3D point cloud segmentation has received significant interest for its growing applications. However, the generalization ability of models suffers in dynamic scenarios due to the distribution shift between test and training data. To promote robustness and adaptability across diverse scenarios, test-time adaptation (TTA) has recently been introduced. Nevertheless, most existing TTA methods are developed for images, and limited approaches applicable to point clouds ignore the inherent hierarchical geometric structures in point cloud streams, i.e., local (point-level), global (object-level), and temporal (frame-level) structures. In this paper, we delve into TTA in 3D point cloud segmentation and propose a novel Hierarchical Geometry Learning (HGL) framework. HGL comprises three complementary modules from local, global to temporal learning in a bottom-up manner.Technically, we first construct a local geometry learning module for pseudo-label generation. Next, we build prototypes from the global geometry perspective for pseudo-label fine-tuning. Furthermore, we introduce a temporal consistency regularization module to mitigate negative transfer. Extensive experiments on four datasets demonstrate the effectiveness and superiority of our HGL. Remarkably, on the SynLiDAR to SemanticKITTI task, HGL achieves an overall mIoU of 46.91\%, improving GIPSO by 3.0\% and significantly reducing the required adaptation time by 80\%. The code is available at https://github.com/tpzou/HGL.

Figures (5)

• Figure 1: Overview of Hierarchical Geometry Learning (HGL) framework. HGL is composed of a local geometry learning (LGL) module, a global geometry fine-tuning (GGF) module, and a temporal geometry regularization module. Specifically, a) LGL exploits local K-NN clustering strategy to generate local geometric pseudo-labels based on neighboring aggregation, prediction certainty, and geometric purity. Then, b) GGF builds the prototype to explore global geometry for pseudo-label fine-tuning.

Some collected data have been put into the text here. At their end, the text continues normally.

Relaxed surfaces of ZnSc2SbI (R-3m)

Miller indices refer to the conventional cell with roughly a = 4.1 Å, c = 52.4 Å. A slab's termination, or an adsorbate's site, needn't be the most stable one. Unless it was free, the lattice is the bulk crystal's, which may come from another functional.

A (0001) slab with H2O added as an adsorbate (H2I6OSb6Sc12Zn6), relaxed in RPBE with the first 15 atoms held:
33
Lattice="0 7.4262 0 -6.4313 3.7131 0 0 0 27.8404" pbc="T T F"
I 0 0 6.065
I -2.144 3.713 6.065
I -4.288 7.426 6.065
Sc -4.288 2.475 7.898
Sc 0 2.475 7.898
Sc -2.144 6.189 7.898
Sb -2.144 1.238 9.454
Sb -4.288 4.951 9.454
Sb 0 4.951 9.454
Sc 0 0 11.034
Sc -2.144 3.713 11.034
Sc -4.288 7.426 11.034
Zn -2.144 1.238 12.582
Zn -4.288 4.951 12.582
Zn 0 4.951 12.582
Zn -4.288 2.475 12.76
Zn 0 2.475 12.76
Zn -2.144 6.189 12.76
Sc 0 0 14.302
Sc -2.144 3.713 14.3
Sc -4.288 7.426 14.302
Sb -4.285 2.477 15.872
Sb -0.003 2.477 15.873
Sb -2.143 6.185 15.872
Sc -4.295 4.956 17.429
Sc -6.422 8.669 17.43
Sc -2.145 8.655 17.429
I -0.001 0 19.26
I -2.144 3.713 19.26
I -4.288 7.425 19.259
H -3.439 3.107 22.443
O -4.036 2.709 23.097
H -3.434 2.377 23.783
Relaxed structures: Fd-3m Si(110) on P42/mnm SnO2(110)

3 cells of Si(110) on 3 of SnO2(110), with [1-1-2] along [1-10]; the film is strained by +2.2% and +1.0% in the plane and −0.7% along its normal. The learned potential PET-MAD placed the film on the substrate, for up to three pairs of terminations. DFT then relaxed up to 6 Å on each side of the interface, with the rest of the substrate held and the rest of the film rigid, and the same atoms of each slab alone.

The strained slab of Fd-3m Si(110) alone (H6Si72), relaxed in r2SCAN+rVV10:
78
Lattice="0 6.7203 0 -9.6145 0 0 0 0 35.84" pbc="T T F"
Si -6.788 0.652 6.777
Si -0.379 2.892 6.777
Si -3.583 5.132 6.777
Si -9.027 0.871 7.434
Si -2.618 3.111 7.433
Si -5.822 5.351 7.434
Si -3.673 1.621 8.821
Si -6.033 1.667 8.777
Si -9.237 3.907 8.776
Si -6.878 3.862 8.822
Si -2.828 6.147 8.777
Si -0.468 6.102 8.821
Si -9.214 0.581 10.706
Si -6.827 0.569 10.703
Si -2.803 2.82 10.706
Si -0.416 2.809 10.703
Si -3.621 5.048 10.703
Si -6.008 5.061 10.707
Si -6.013 1.69 12.616
Si -3.626 1.681 12.616
Si -9.218 3.93 12.616
Si -6.83 3.921 12.616
Si -2.808 6.17 12.616
Si -0.421 6.162 12.616
Si -9.218 0.57 14.524
Si -6.83 0.561 14.524
Si -2.808 2.81 14.524
Si -0.421 2.801 14.524
Si -3.626 5.042 14.524
Si -6.013 5.05 14.524
Si -6.013 1.69 16.431
Si -3.626 1.681 16.431
Si -9.218 3.93 16.431
Si -6.83 3.921 16.431
Si -2.808 6.17 16.431
Si -0.421 6.162 16.431
Si -9.218 0.57 18.338
Si -6.83 0.561 18.339
Si -2.808 2.81 18.338
Si -0.421 2.801 18.339
Si -3.626 5.042 18.339
Si -6.013 5.05 18.338
Si -6.013 1.69 20.246
Si -3.626 1.681 20.246
Si -9.218 3.93 20.246
Si -6.83 3.921 20.246
Si -2.808 6.17 20.246
Si -0.421 6.162 20.246
Si -9.218 0.57 22.153
Si -6.83 0.561 22.154
Si -2.808 2.81 22.153
Si -0.421 2.801 22.154
Si -3.626 5.042 22.154
Si -6.013 5.05 22.153
Si -6.016 1.695 24.054
Si -3.628 1.681 24.054
Si -9.22 3.935 24.054
Si -6.833 3.921 24.054
Si -2.811 6.175 24.054
Si -0.423 6.161 24.054
Si -9.216 0.578 25.952
Si -6.835 0.559 25.952
Si -2.806 2.818 25.952
Si -0.425 2.8 25.952
Si -3.63 5.04 25.952
Si -6.011 5.059 25.952
Si -6 1.709 27.825
Si -3.638 1.671 27.825
Si -9.205 3.949 27.825
Si -6.843 3.911 27.825
Si -2.795 6.189 27.825
Si -0.434 6.151 27.825
H -9.574 0.118 29.065
H -6.475 1.024 29.067
H -3.164 2.358 29.065
H -0.065 3.264 29.067
H -6.369 4.598 29.065
H -3.27 5.504 29.067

Besides, c) encourages the features of geometrically corresponding points between different frames to remain consistent, where $h( \cdot )$ means encoder network and $f( \cdot )$ means predictor head.
• Figure 2: Hyper-parameter sensitivity analysis on SynLiDAR to SemanticKITTI.
• Figure 3: Visualization of selected pseudo-label of LGL.
• Figure 4: Visualization of selected pseudo-label and adaptation results for SynLiDAR to SemanticKITTI. From left to right: ground-truth label, pseudo-label generated by Source Only model, selected local pseudo-label generated by Our LGL, local-global pseudo-label fine-tuned by Our GGF, and adaptation result predicted by Ours HGL.
• Figure 5: Visual comparison between GIPSO and our HGL. From left to right: target input, ground-truth label, result predicted by source model, adaptation result predicted by GIPSO and our HGL.